OCC Plan Seen As Attack on City, State Fee Limits

WASHINGTON - Government officials in California and consumer groups are complaining that the Office of the Comptroller of the Currency is covertly trying to expand its power to override municipal and state limits on bank fees.

In January the agency proposed technical amendments to a hodgepodge of rules, saying that the changes would streamline regulation of national banks. But in comment letters submitted in early April, California politicians - who are locked in a legal battle with banks over restrictions on automated teller machine fees - argued against deleting a requirement that the OCC review each state or local law on a "case-by-case basis" before preempting it.

"The apparent purpose of this amendment is to help national banks sue cities and states that try to protect consumers from excessive fees and unfair competition," wrote San Francisco City Attorney Louise H. Renne.

The OCC's chief counsel, Julie L. Williams, said that the agency never intended to make more than a technical change clarifying that banks do not need the agency's approval to impose fees.

"We weren't intending to change the substance of how the rule works," Ms. Williams said. "It won't have a broader preemptive effect than the laws already on the books."

Specifically, the OCC is proposing to remove a provision from its regulations on national bank charges that says it "evaluates on a case-by-case basis whether a national bank may establish noninterest charges or fees … notwithstanding a contrary state law that purports to limit or prohibit such charges or fees."

California Deputy Attorney General Joel Jacobs objected. "Removing the language will not clarify the rule but will instead make its preemptive effect all the more ambiguous," he wrote.

Banks already have broad authority to set fees under the National Bank Act, and courts, including the Supreme Court, generally side with banks when municipalities or states try to limit that authority, Ms. Williams said.

In 1999, for example, a judge in U.S. District Court in San Francisco issued injunctions against ordinances limiting ATM surcharges in Santa Monica and San Francisco. The OCC sided with the banks that sued the two cities. The cities have appealed, and the cases were combined and are pending in the Ninth Circuit Court of Appeals.

Ms.

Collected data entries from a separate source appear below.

Relaxed structures: NbMo

Biaxial strain was applied to NbMo in the (100) plane. Positive strain is tensile. The atoms and the rest of the lattice relaxed, so that the only stress is the imposed one.

NbMo (Cmmm), -1.5% biaxial strain in the (100) plane, relaxed in PBEsol (VASP):
{"group": "Cmmm", "cell": {"a": 3.234, "b": 4.478, "c": 4.414}, "sites": [["Mo", "2c", 0, 0.5, 0.5], ["Nb", "2a", 0, 0, 0]]}

NbMo (Cmmm), +1.5% biaxial strain in the (100) plane, relaxed in PBEsol (VASP):
{"group": "Cmmm", "cell": {"a": 3.16, "b": 4.615, "c": 4.548}, "sites": [["Mo", "2c", 0, 0.5, 0.5], ["Nb", "2a", 0, 0, 0]]}

NbMo (Cmmm), +3% biaxial strain in the (100) plane, relaxed in PBEsol (VASP):
{"group": "Cmmm", "cell": {"a": 3.126, "b": 4.683, "c": 4.615}, "sites": [["Mo", "2c", 0, 0.5, 0.5], ["Nb", "2a", 0, 0, 0]]}

NbMo (Cmmm), +3% biaxial strain in the (100) plane, other dimensions held, relaxed in PBEsol (VASP):
{"group": "Cmmm", "cell": {"a": 3.196, "b": 4.683, "c": 4.615}, "sites": [["Mo", "2c", 0, 0.5, 0.5], ["Nb", "2a", 0, 0, 0]]}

Renne said the proposed change circumvents a direct order from Congress.

"In 1994 Congress criticized the OCC's position that federal law prevented cities and states from regulating national banks' fees," she wrote. "Now the OCC takes one giant step back by erasing what Congress told the OCC to write into its rules: an assurance that the National Bank Act leaves room for states and cities to protect consumers from excessive fees."

Some members of Congress agreed and urged the agency to withdraw the proposed revision while the California appeal is pending.

"We believe the proposed rule may be inconsistent with Congress' express intent that the National Bank Act not preempt all state laws restricting national banks' fees," wrote Reps. Nancy Pelosi and Henry A Waxman, both Democrats of California. "We would appreciate knowing whether the OCC is seeking to eliminate case-by-case analyses."

Though only the courts - not the OCC - can decide whether the National Bank Act preempts specific, consumer-driven state laws, the agency's opinion on such matters carries a lot of weight, said Edmund Mierzwinski, consumer program director for the U.S. Public Interest Research Group.

"The OCC's opinions are extremely powerful and are considered in a very weighty way by the courts," he said.

Mr. Mierzwinski predicted that opinions such as the one the OCC filed in the California case, combined with the proposed rule change, would have a chilling effect on local governments and states considering consumer protection laws such as surcharge limits or deterrents to predatory lending.